Michel Faber (1960-) |
There is also a cast of lesser
players – Dickensian in their vivid characterisation. There’s Bodley and
Ashwell – a pair of permanent and debauched bachelors -, a scheming lady’s maid
(a character type with a fine Victorian heritage), and an old man in a
wheelchair who mans the entrance to one of London’s filthiest brothels,
prophesying woe to all who will listen to him.
Yet, while lovers of Victorian
literature will love the personalities they meet along the way in the novel,
they may face disappointment if they expect to find a clever and tight plot.

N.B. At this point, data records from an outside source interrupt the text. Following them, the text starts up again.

Relaxed point defects in InAl3Sb4 (I-42m)

Each is one defect in a periodic cell, named by the atoms that it adds and removes. Nearby atoms may have rearranged, and its site needn't be the most stable one. Unless it was free, the lattice is the bulk crystal's, which may come from another functional.

One interstitial H atom (Al18HIn6Sb24, charge +1), loosely relaxed in HSE06:
49
Lattice="3.1379 -9.4137 -6.2442 3.1379 9.4137 -6.2442 9.4137 -3.1379 6.2442" pbc="T T T"
Al 6.273 -3.182 -9.365
H 6.899 2.023 -8.723
Sb 7.774 -4.807 -7.858
Sb 11.057 -1.578 -7.855
Sb 4.767 -1.534 -7.879
Sb 4.716 4.784 -7.826
Sb 8.028 1.224 -7.604
Al 6.276 -6.329 -6.26
Al 12.516 -0.009 -6.277
In 9.41 -3.196 -6.241
Al 6.216 -0.131 -6.145
Sb 4.8 -4.76 -4.682
Sb 13.999 -1.557 -4.692
Sb 7.787 -7.812 -4.641
Sb 11.049 -4.807 -4.63
Sb 7.801 -1.579 -4.595
Sb 4.764 1.484 -4.623
Sb 11.042 1.473 -4.624
Sb 7.747 4.762 -4.616
Sb 4.74 7.747 -4.648
Al 2.891 -6.036 -3.384
Al 6.356 -9.536 -3.191
Al 9.417 -6.313 -3.127
Al 6.268 -3.169 -3.085
Al 12.527 -3.163 -3.113
Al 3.13 -0.03 -3.127
Al 9.406 -0.022 -3.109
Al 6.274 3.102 -3.106
Al 12.529 3.137 -3.128
Al 9.428 6.24 -3.129
Sb 10.913 -7.945 -1.628
Sb 7.924 -4.67 -1.623
Sb 10.904 -1.664 -1.615
Sb 4.638 -1.648 -1.616
Sb 1.628 1.603 -1.63
Sb 7.912 1.609 -1.609
Sb 10.903 4.612 -1.614
In 12.526 -6.286 -0.03
Al 9.41 -3.162 0.01
Al 3.141 -3.141 -0.003
In 12.529 -0.053 0.004
In 6.282 -0.028 -0.009
Al 9.417 3.104 0.01
In 6.329 -6.204 0.076
Sb 10.916 -4.671 1.608
Sb 7.903 -1.658 1.606
Sb 10.922 1.596 1.611
Al 9.41 -0.031 3.113
In 9.412 -3.162 6.211

One interstitial H atom (Al18HIn6Sb24, atomic moments summing to 0.4 μB), relaxed in HSE06:
49
Lattice="3.1379 -9.4137 -6.2442 3.1379 9.4137 -6.2442 9.4137 -3.1379 6.2442" pbc="T T T"
Al 6.267 -3.172 -9.374
H 6.926 2.263 -8.576
Sb 7.769 -4.806 -7.867
Sb 11.066 -1.593 -7.892
Sb 4.767 -1.508 -7.899
Sb 4.717 4.805 -7.848
Sb 8.162 1.075 -7.501
Al 6.249 -6.3 -6.256
In 9.401 -3.168 -6.252
Al 12.498 -0.022 -6.294
Al 6.254 -0.132 -6.157
In 9.48 3.119 -6.156
Al 6.269 6.257 -6.245
Sb 7.764 -7.807 -4.653
Sb 4.748 -4.747 -4.693
Sb 13.984 -1.525 -4.71
Sb 4.744 7.747 -4.655
Sb 11.036 -4.8 -4.64
Sb 7.776 -1.603 -4.565
Sb 4.768 1.482 -4.646
Sb 11.089 1.466 -4.583
Sb 7.773 4.742 -4.64
Al 2.934 -6.115 -3.304
Al 6.345 -9.537 -3.178
Al 9.401 -6.312 -3.139
Al 6.248 -3.208 -3.083
Al 12.534 -3.142 -3.146
Al 3.128 -0.023 -3.14
Al 9.409 -0.03 -3.12
Al 6.272 3.11 -3.126
Al 12.545 3.144 -3.103
Al 9.437 6.22 -3.135
Sb 10.9 -7.94 -1.637
Sb 7.902 -4.702 -1.605
Sb 4.624 -1.657 -1.621
Sb 10.907 -1.665 -1.619
Sb 1.62 1.604 -1.633
Sb 7.906 1.607 -1.622
Sb 10.905 4.613 -1.616
In 12.531 -6.265 -0.058
Al 9.402 -3.166 -0.007
In 6.264 -0.022 -0.018
In 12.541 -0.03 -0.018
Al 9.406 3.109 0.002
In 12.533 6.261 -0.018
Sb 10.909 -4.666 1.598
Sb 7.896 -1.66 1.591
Sb 10.913 1.597 1.604
Al 9.399 -0.03 3.107

One interstitial H atom (Al18HIn6Sb24, charge -1), relaxed in HSE06:
49
Lattice="3.1379 -9.4137 -6.2442 3.1379 9.4137 -6.2442 9.4137 -3.1379 6.2442" pbc="T T T"
Al 6.437 -3.101 -9.341
Sb 4.823 -1.535 -7.861
Sb 11.098 -1.522 -7.891
Sb 7.809 1.488 -7.889
Sb 4.816 4.773 -7.923
Sb 7.841 -4.816 -7.838
Al 6.23 -6.356 -6.332
In 9.496 -3.178 -6.265
Al 6.337 -0.035 -6.25
In 3.281 3.067 -6.312
In 9.413 3.121 -6.242
Sb 7.805 -7.772 -4.688
Sb 4.8 -4.793 -4.693
Sb 7.84 -1.556 -4.656
Sb 14.113 -1.548 -4.677
Sb 4.82 7.828 -4.682
Sb 11.066 -4.774 -4.572
Sb 4.825 1.442 -4.629
Sb 11.078 1.498 -4.647
Sb 7.808 4.769 -4.628
Al 6.337 -9.406 -3.159
Al 3.172 -6.289 -3.174
Al 6.246 -3.128 -3.157
Al 9.462 -0.033 -3.152
Al 9.364 -6.233 -3.116
Al 12.617 -3.145 -3.123
Al 3.058 0.059 -3.113
Al 6.315 3.115 -3.139
Al 12.502 3.178 -3.08
Al 9.498 6.195 -3.073
Sb 1.477 1.751 -1.776
Sb 4.581 -1.634 -1.679
Sb 7.923 1.561 -1.662
Sb 10.869 -7.856 -1.616
Sb 7.855 -4.618 -1.621
Sb 10.96 -1.658 -1.621
Sb 10.791 4.475 -1.476
In 6.253 -0.057 -0.063
Al 9.445 -9.435 -0.002
In 12.547 -6.276 -0.006
Al 3.157 -3.156 -0.012
Al 9.414 -3.15 -0.017
Al 9.183 2.69 0.391
H 8.304 1.496 1.504
Sb 10.906 -4.649 1.604
Sb 7.875 -1.672 1.565
Sb 11.245 1.61 1.615
Al 9.171 0.369 2.714
In 9.423 -3.176 6.091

There’s little scheming or intrigue here - the main character doesn’t even
think to change her name to something more suitable when making the transition
from whore to governess. Several major characters die or disappear with no
resolution to their storylines and you can feel deprived of a sense of closure
in the novel’s closing pages.
This is a mood piece – a creative
exploration of the darker side of Victorian London – with a fiercely feminist
sub-text. Times are a-changing, the narrator reminds us. Men like William
Rackham will see their industries depleted, their wives emancipated and their
servants disappear over the next half-century.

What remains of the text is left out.